2023 LIV Golf Review

Amid all the euphoria of exceptional European performances in the Solheim and Ryder Cups - and what a shame these two great, nerve-shredding sporting occasions will never go back to back again as they go alternate years from now on - there’s a sadder side of the coin.

It is that those great Ryder Cup heroes of the past, Lee Westwood, Ian Poulter, Martin Kaymer, Graeme McDowell and Paul Casey, are representing Europe so pathetically on the rival LIV tour for which they jumped ship so dramatically and entered a sort of golfing limbo that will almost certainly preclude any of them ever being asked to captain the continent they served so spectacularly and for so long.

Every time I turn on the LIV channel, I cringe at how far they have sunk golfwise although they look happy in their work. Fair enough, Kaymer and Casey have had their share of injuries but Poults 39th, Westwood 45th, Kaymer 48th in the rankings on a payroll of 49. Really? For LIV to catch fire over here, Europe needs to up its game big-time. One shock first-time-out success by Henrik Stenson, a couple of near-misses by Sergio Garcia and a botched winning opportunity by Westwood makes for a skinny return from the 20 individual LIV tournaments since the loudly-trumpeted launch in southern England just 16 months ago.

But, hooray, this weekend we could have a British triumph to celebrate at last. We love team events - the Ryder and Solheim Cups prove that over and over again - and Englishman Casey, once ranked No. 3 in the world, has a realistic chance of banking the biggest cheque of his life, a quarter share of the $16m copped by the winning quartet in the $50m LIV Team Championship in Miami on Sunday.

Yet it will be $4m mostly won for him, so far at least, by his mates Bryson DeChambeau, Charles Howell III and Anirban Lahiri. Four disparate loners, one would think, who seem to have bonded into a dynamic unit called the Crushers. Why even the egocentric DeChambeau seemed genuinely upset he’d been gifted LIV Chicago by his faltering ‘pal’ Lahiri last month.

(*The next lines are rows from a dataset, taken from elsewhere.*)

{"compound": "β-Ga₂O₃", "space_group": "C2/m", "system": "RTA, 300 K", "method": "r2SCAN + Boltzmann transport (3- and 4-phonon and isotope scattering)", "phonon frequency (below which 10% of the heat is carried) [THz]": 0.72, "phonon frequency (below which 50% of the heat is carried) [THz]": 2.3, "phonon frequency (below which 90% of the heat is carried) [THz]": 6.5}
{"compound": "Si", "system": "interstitial C atom, charge state +1, 1 unpaired electron, free-carrier scattering neglected, defect concentration 1 × 10²⁰ cm⁻³, T = 300 K, RTA", "method": "HSE06 (partly with r2SCAN force constants) + T-matrix and Boltzmann transport", "remark": "the same calculation in r2SCAN missed its lab check on dopants that give free carriers; leaves out scattering by the defect's spin or reorientation; from a small supercell, whose images affect the defect strongly", "phonon frequency (below which 50% of the heat is carried) [THz]": 1.5, "phonon mean free path (below which 50% of the heat is carried) [nm]": 1300}
{"compound": "4H-SiC", "system": "Er on C's site, 4H polytype, quasi-cubic (k) C site, charge +2, 1 unpaired electron, Er relaxed off the site, no free-carrier scattering, 1e20 defects/cm³, 300 K, relaxation-time approximation", "method": "PBEsol (partly with r2SCAN force constants) + T-matrix and Boltzmann transport", "remark": "the same calculation in r2SCAN missed its lab check on dopants that give free carriers; the defect's scattering is probably a little low; leaves out scattering by the defect's spin or reorientation; from a small supercell, whose images affect the defect strongly", "phonon frequency (below which 50% of the heat is carried) [THz]": 4.3, "phonon mean free path (below which 50% of the heat is carried) [nm]": 67}
{"compound": "cubic BAs", "system": "interstitial Na atom, BTE-RTA, T = 300 K, q = +1, n_def = 1e20 cm⁻³, carrier-phonon scattering not included", "method": "r2SCAN + T-matrix and Boltzmann transport", "remark": "this method missed its lab check on dopants that give free carriers", "phonon frequency (below which 50% of the heat is carried) [THz]": 3.1, "phonon mean free path (below which 50% of the heat is carried) [nm]": 500}
{"compound": "zinc-blende GaAs", "space_group": "F-43m", "system": "300 K, relaxation-time approximation", "method": "HSE06 (partly with r2SCAN force constants) + Boltzmann transport (3- and 4-phonon and isotope scattering)", "phonon frequency (below which 10% of the heat is carried) [THz]": 0.56, "phonon frequency (below which 50% of the heat is carried) [THz]": 1.8, "phonon frequency (below which 90% of the heat is carried) [THz]": 4.0}
{"compound": "corundum (Al₂O₃)", "system": "aluminum vacancies, BTE-RTA, T = 300 K, q = -3, n_def = 1e20 cm⁻³, carrier-phonon scattering not included", "method": "r2SCAN + T-matrix and Boltzmann transport", "remark": "this method missed its lab check on dopants that give free carriers; the defect's scattering is probably a little low; the change in the bonds probably reaches beyond the atoms calculated; a lower structure may have been missed; this charge state may not be the stable one", "phonon frequency (below which 50% of the heat is carried) [THz]": 3.9, "phonon mean free path (below which 50% of the heat is carried) [nm]": 63}
{"compound": "cubic BN", "system": "As at the B position, BTE-RTA, T = 300 K, q = +2, n_def = 1e20 cm⁻³, carrier-phonon scattering not included", "method": "HSE06 (partly with r2SCAN force constants) + T-matrix and Boltzmann transport", "remark": "the same calculation in r2SCAN missed its lab check on dopants that give free carriers; the defect's scattering is probably a little low; from a small supercell, whose images affect the defect strongly", "phonon frequency (below which 50% of the heat is carried) [THz]": 11, "phonon mean free path (below which 50% of the heat is carried) [nm]": 110}
{"compound": "diamond-cubic Ge", "space_group": "Fd-3m", "system": "Y on Ge's site, charge -1, Y relaxed off the site, no free-carrier scattering, 1e20 defects/cm³, 300 K, relaxation-time approximation", "method": "PBEsol (partly with r2SCAN force constants) + T-matrix and Boltzmann transport", "remark": "the same calculation in r2SCAN missed its lab check on dopants that give free carriers; from a small supercell, whose images affect the defect strongly; the host's gap nearly or wholly closes in this functional; rough, as an atom is too loosely held to be harmonic; rough, as it relaxed to another structure than r2SCAN's; that move may be an artifact of one k-point; rough, as its distortion may be an artifact of one k-point", "phonon frequency (below which 50% of the heat is carried) [THz]": 0.70, "phonon mean free path (below which 50% of the heat is carried) [nm]": 320}
{"compound": "wurtzite BeO", "system": "B at the Be position, BTE-RTA, T = 300 K, q = +1, n_def = 1e20 cm⁻³, carrier-phonon scattering not included", "method": "PBEsol (partly with r2SCAN force constants) + T-matrix and Boltzmann transport", "remark": "the same calculation in r2SCAN missed its lab check on dopants that give free carriers; the defect's scattering is probably a little low", "phonon frequency (below which 50% of the heat is carried) [THz]": 8.3, "phonon mean free path (below which 50% of the heat is carried) [nm]": 80}
{"compound": "ZnInGaO4", "space_group": "R3m", "system": "As on Ga's site, ordered model, neutral, 1e20 defects/cm³, 300 K, relaxation-time approximation", "method": "PBEsol (partly with r2SCAN force constants) + T-matrix and Boltzmann transport", "remark": "the same calculation in r2SCAN missed its lab check; the real, disordered material conducts heat much less well", "phonon frequency (below which 50% of the heat is carried) [THz]": 1.3, "phonon mean free path (below which 50% of the heat is carried) [nm]": 230}
{"compound": "InP", "system": "Sb at the In position, uncharged defects at 1E20/cm3, 300 K, relaxation-time approx.", "method": "HSE06 (partly with r2SCAN force constants) + T-matrix and Boltzmann transport", "remark": "the same calculation in r2SCAN missed its lab check; from a small supercell, whose images affect the defect strongly; the force constants are rough", "phonon frequency (below which 50% of the heat is carried) [THz]": 2.2, "phonon mean free path (below which 50% of the heat is carried) [nm]": 170}
{"compound": "zinc-blende AlP", "space_group": "F-43m", "system": "Zr on Al's site, charge +1, no free-carrier scattering, 1e20 defects/cm³, 300 K, relaxation-time approximation", "method": "HSE06 (partly with r2SCAN force constants) + T-matrix and Boltzmann transport", "remark": "the same calculation in r2SCAN missed its lab check on dopants that give free carriers; the defect's scattering is probably a little low; from a small supercell, whose images affect the defect strongly", "phonon frequency (below which 50% of the heat is carried) [THz]": 3.6, "phonon mean free path (below which 50% of the heat is carried) [nm]": 83}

But what of Casey? While ‘Chucky Threesticks’ was winning at the start of the year and ending it strong, while ‘Ban’ was steady as an Indian rock and while ‘Cham’ was finishing like an express train with some irresistibly freak scoring, an out-of-touch and not-always-fit Casey was compiling a wretched 4-24-31-39-30-40-19-WD-36-30-32-24 sequence for the 13-tournament campaign leading up to this weekend’s lavish $50m team finale, contributing little - only three out of four have to count - but still banking $5m in individual and team earnings.

Victory at Doral in a format that combines both strokeplay and matchplay, singles and foursomes - the Crushers are tight 4/1 second favourites behind last year’s all-conquering, all-American unit of DJ, Pat Reed, Peter Uihlein and joker Pat Perez - would give a happy ending to a year when little has gone right for Casey on the golf course. No complaints from the bank manager though!

Yet it is quiet man Talor Gooch who has really hit the LIV jackpot. Three victories this golden year and a 62 in Jeddah on Sunday that would have frightened the life out of most leaders - but not PGA champion Brooks Koepka who reacted as that iron man is always liable to do after being headed. He fought back and won in a playoff.

Yet it was Gooch who carried away the $18m player-of the-year bonus on top of the $19,542m haul he won this campaign with those magic golf clubs. Would his inclusion in that malfunctioning, weakly-led US Ryder Cup team have affected the result? Who knows but surely he’ll be in the next one. LIV And Let Play?